#### EXTRACT
In the near future I think there will continue to be a mixture of single user instances and larger instances with maybe hundreds or thousands of people using them (careful use of language there). There are still advantages, economic and social, to pooling resources as a collective.

@bob Indeed, you can see how different groups can be modelled by instances of many (e.g., neighbourhoods, local communities, etc.). One transitionary mechanism would be seamless account migration (imagine starting out with an account on a community instance and then seamlessly being able to convert that to your own instance in under 30 seconds).

@aral Account migration is a key issue, and I think it's being worked on. Some time ago I investigated it myself and at present with OStatus it's hard to migrate accounts. I can easily reconstruct the follows, but not the followers - which would need many others to also update their systems.

The solution is to do something like Hubzilla, where there is a separate instance identifier as a long random string. That means identifying the instance doesn't depend on its domain name.

@bob
Indeed it is.
@aeris explained though that it would be very difficult technically to have easy instance migration because of the followers, like you said.
I'm not sure how your interesting reference to Hubzilla would work there, though?

@aral
I understand and approve this mix of instance sizes better than your promotion of individual instances only, I must say.

@bob This is something I hope we will be able to support the development of in the near future. Watch this space ;)
########
Answer from the discussion of instances and account migration above:
1. Which two kinds of advantages is pooling resources as a collective said to have?
2. When migrating an account with OStatus, what can easily be reconstructed, and what cannot?
3. What form does Hubzilla's separate instance identifier take?
#### EXCERPTED DATA
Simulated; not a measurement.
{"formula": "CePdPb", "space_group": "P-62m", "property": "magnetic moments under pressure", "method": {"name": "r²SCAN, from cells of slightly less and more volume with the shape and atoms relaxed, at 0 K", "program": "dft", "known_error": "In our tests of r²SCAN on three strongly magnetic metals, the net moment's fall with pressure was within 12% of the measured one in two of them, but three times too small in YFe₂, and in 29 crystals whose d ln m/d ln V was 1 or more, another meta-GGA found no magnetic order in half, and typically differed by a factor of two in the rest."}, "notes": ["The values leave out spin–orbit coupling.", "The remaining notes are on the crystal's structure and ground state.", "r²SCAN leaves the 4f electron of trivalent Ce at the Fermi level, which can make an insulator a metal. A partly filled 4f shell has several states in r²SCAN, and a calculation can end in one that is up to 0.1 eV per atom above the lowest.", "r²SCAN can give a metal moments that are too large, or that the real one lacks, and can choose the wrong order."], "caution": "Some of these results are doubtful; see the notes after them.", "structure": {"cell": {"a": 7.785, "c": 4.185}, "sites": [["Ce", "3f", 0.4118, 0, 0], ["Pd", "1a", 0, 0, 0], ["Pd", "2d", "1/3", "2/3", 0.5], ["Pb", "3g", 0.7448, 0, 0.5]], "relaxed_in": "r²SCAN", "starting_structure": "a calculated one from the Open Quantum Materials Database"}, "values": {"log_moment_slope_with_log_volume": 0.22, "hydrostatic_bulk_modulus_GPa": 81.0}, "ground_state": {"method": "r²SCAN", "program": "dft", "energy_above_hull_meV_per_atom": 0, "magnetic_order": "ferromagnetic", "kind_of_order_is_decided_in_this_method": false}, "notes_on_the_results": {"notes": ["With 2% less and more volume (steps of 0.02 in ln V), and the shape and atoms relaxed, in the same magnetic order, the pressure changes by +1.70 and −1.54 GPa, which is a bulk modulus of 81.0 GPa. Each 1% of volume changes a by 0.34% and c by 0.32%.", "The integral of the spin density's size, which is 0.39 μB per atom, changes by −0.44% when squeezed and by +0.44% when stretched, so d ln m/d ln V is 0.22. The net moment changes by −0.002 and +0.002 μB per formula unit.", "Its elastic constants didn't settle whether the structure is mechanically stable, and these results are for it with its symmetry kept.", "The remaining notes are on the crystal's structure and ground state.", "The magnetic order is undecided, since the states that were compared may fill their orbitals differently.", "Spin–orbit coupling takes the ground state's density of states at the Fermi level from 0.37 to 0.00 per eV per atom."]}, "run_times": {"this_property": ["r²SCAN relaxation in a fixed cell, 10 runs (9 atoms, 588 k-points, spin-polarised): from 2.0 min (1 step) to 6.0 min (2 steps) on 16 vCPUs (AMD EPYC), summing to 43 min."]}}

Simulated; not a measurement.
{"formula": "Ho2Te3", "space_group": "Fddd", "property": "electric field gradients and quadrupole couplings", "method": {"name": "r²SCAN+rVV10", "program": "our DFT code", "known_error": "In our tests on 74 crystals, 83 quadrupole couplings of various elements lay typically 10% from the measured ones, and within 25% four times in five, though small ones can be far off."}, "notes": ["The gradients are for atoms at rest. Vzz is the tensor's principal value of largest size. A site's number counts its element's sites in the structure's order.", "Spin–orbit coupling is left out, which can move the gradients at and beside Te. In our tests it moved some heavy elements' by next to nothing, and Bi's in Bi₂Se₃ by over half.", "The remaining notes are on the crystal's structure and ground state.", "Ho is calculated as trivalent, with its 4f electrons held in the core, so their moment and levels are left out. Its PAW file is pslibrary's, regenerated with an added f projector that was set by agreement with VASP.", "Without spin–orbit coupling, a narrow gap in r²SCAN+rVV10 of a compound of Sb, Te, Hg or Tl can be too wide as well as too narrow.", "With spin–orbit coupling a gap in r²SCAN+rVV10 is usually too narrow, so it needn't be nearer the real one than the gap without.", "The ground state's values with spin–orbit coupling are our DFT code's without it, plus the changes that VASP finds in r²SCAN, since our DFT code can't add it with our PAW files that hold 4f electrons in the core."], "caution": "The crystal's structure or ground state is in some doubt; see the notes after the results.", "values": {"sites": {"Ho1": {"Vzz_1e21_V_per_m2": null}, "Ho2": {"Vzz_1e21_V_per_m2": null}, "Te1": {"Vzz_1e21_V_per_m2": 4.29, "asymmetry": 0.26, "Vzz_axis": "at 12° to its shortest bond (to Ho)"}, "Te2": {"Vzz_1e21_V_per_m2": 3.76, "asymmetry": 0.15, "Vzz_axis": "towards a neighbouring Ho"}}}, "structure": {"origin_choice": 2, "cell": {"a": 8.617, "b": 12.164, "c": 25.81}, "sites": [["Ho", "16g", 0.125, 0.125, 0.0421], ["Ho", "16g", 0.125, 0.125, 0.3754], ["Te", "16e", 0.3778, 0.125, 0.125], ["Te", "32h", 0.1245, 0.3758, 0.2082]], "relaxed_in": "r²SCAN+rVV10", "starting_structure": "a calculated one from the Materials Project"}, "ground_state": {"method": "r²SCAN+rVV10", "program": "our DFT code", "energy_above_hull_meV_per_atom": 0, "magnetic_order_without_4f_moments": "none"}, "notes_on_the_results": {"notes": ["In 10²¹ V/m², Vzz comes out as −3.57 (asymmetry 0.43) at Ho1 and +3.35 (asymmetry 0.09) at Ho2. That isn't given as a value, since the 4f electrons are frozen as a round shell, which leaves out their own gradient.", "By Löwdin's projections, Te1's p orbital along the axis of Vzz holds 1.51 electrons, and the two across it 1.55 each on average; Te2's p orbital along the axis of Vzz holds 1.52 electrons, and the two across it 1.55 each on average. These counts move charge from anions to cations, so they compare only between sites with like neighbours, and to about 0.03 electron. In our tests an imbalance of under 0.2 electron followed the gradient poorly.", "The remaining notes are on the crystal's structure and ground state.", "Learned potentials relaxed some other structures of this formula and put them higher, and DFT didn't calculate them, so one may still be lower.", "The ground state's band edges weren't searched for again with spin–orbit coupling, so its gap with that may be too wide."]}, "run_times": {"this_property": ["Our DFT code, r²SCAN+rVV10 single point with electric field gradients (20 atoms, 75 k-points): 19 s on 16 vCPUs (AMD EPYC).", "Our DFT code, r²SCAN+rVV10 single point (20 atoms, 75 k-points): 29 s on 16 vCPUs (AMD EPYC).", "Together these used 13 vCPU-minutes."]}}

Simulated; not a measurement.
{"formula": "Sc2Co3Si5", "space_group": "C2/c", "property": "magnetic ground state among collinear orders", "method": {"name": "r²SCAN", "program": "dft", "known_error": "On metals of V to Ni other than oxides and halides in our tests, it told rightly whether a magnet has a net moment or is an antiferromagnet in 82 of 96, made strong magnets' net moments 14% too large on average, and gave moments to 13 of 22 that have no magnetic order. Its competing phases and elements may have used one too. Put on one zero, their energies agreed within 0.13 meV per atom in nine of ten, but about one magnetic run in fifty ended in another state."}, "notes": ["The moments are spins alone, and a site's is that within a sphere whose radius is about 0.4 of its atom's shortest bond.", "A label such as Co1 counts that element's sites, in the structure's order.", "r²SCAN can give a metal moments that are too large, or that the real one lacks, and can choose the wrong order."], "caution": "Some of these results are doubtful; see the notes after them.", "values": {"magnetic_order": "antiferromagnetic", "kind_of_order_is_decided_in_this_method": false, "net_moment_μB_per_formula_unit": 0.0, "site_moments_μB": {"Co1": [0.49, -0.49], "Co2": [0.06, -0.06]}, "list_of_orders": [{"order": "the ground state's order (spins opposed in all of the Co1–Co1 pairs at 7.17 Å)", "energy_meV_per_magnetic_atom": -1.9}, {"order": "parallel spins", "energy_meV_per_magnetic_atom": 0}, {"order": "spins opposed in half of the Co1–Co1 pairs at 7.17 Å", "energy_meV_per_magnetic_atom": 0.7}, {"order": "no moments", "energy_meV_per_magnetic_atom": 27}]}, "structure": {"cell": {"a": 10.364, "b": 11.142, "c": 5.316, "beta": 118}, "sites": [["Sc", "8f", 0.2314, 0.1402, 0.2346], ["Co", "4e", 0, 0.5025, 0.25], ["Co", "8f", 0.0962, 0.1401, 0.6285], ["Si", "4e", 0, 0.0146, 0.25], ["Si", "4e", 0, 0.2728, 0.25], ["Si", "4e", 0, 0.7094, 0.25], ["Si", "8f", 0.1696, 0.4042, 0.1698]], "relaxed_in": "r²SCAN", "starting_structure": "a calculated one from the Materials Project"}, "ground_state": {"method": "r²SCAN", "program": "dft", "energy_above_hull_meV_per_atom": 0}, "notes_on_the_results": {"notes": ["By their coarse meshes of k-points, the list's energies can be several meV off.", "The magnetic order is undecided, since the lowest states are too close to rank with confidence. One of them has a net moment of 0.5 μB per formula unit, and the values are for another. Spins are parallel out to 5.32 Å, and opposed in all of the Co1–Co1 pairs at 7.17 Å and in all at 7.25 Å. The spins form alternating (010) layers, 5.6 Å apart.", "This is the lowest state found from ten collinear starts. The list's distances and energies, per magnetic atom, are from rougher runs with fewer k-points, on the structure relaxed from parallel spins. With the full k-points, and relaxed only where that promised a gain, this state lies 2.6 meV per magnetic atom below parallel spins. Relaxing this order promised next to no gain, so its structure is the one to which the parallel start relaxed. The atoms that count as magnetic here are 1/3 of the Co."]}}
########
◆ RESPONSE TO THIS EXERCISE:
1. Economic and social.
2. The follows can easily be reconstructed, but the followers cannot.
3. A long random string.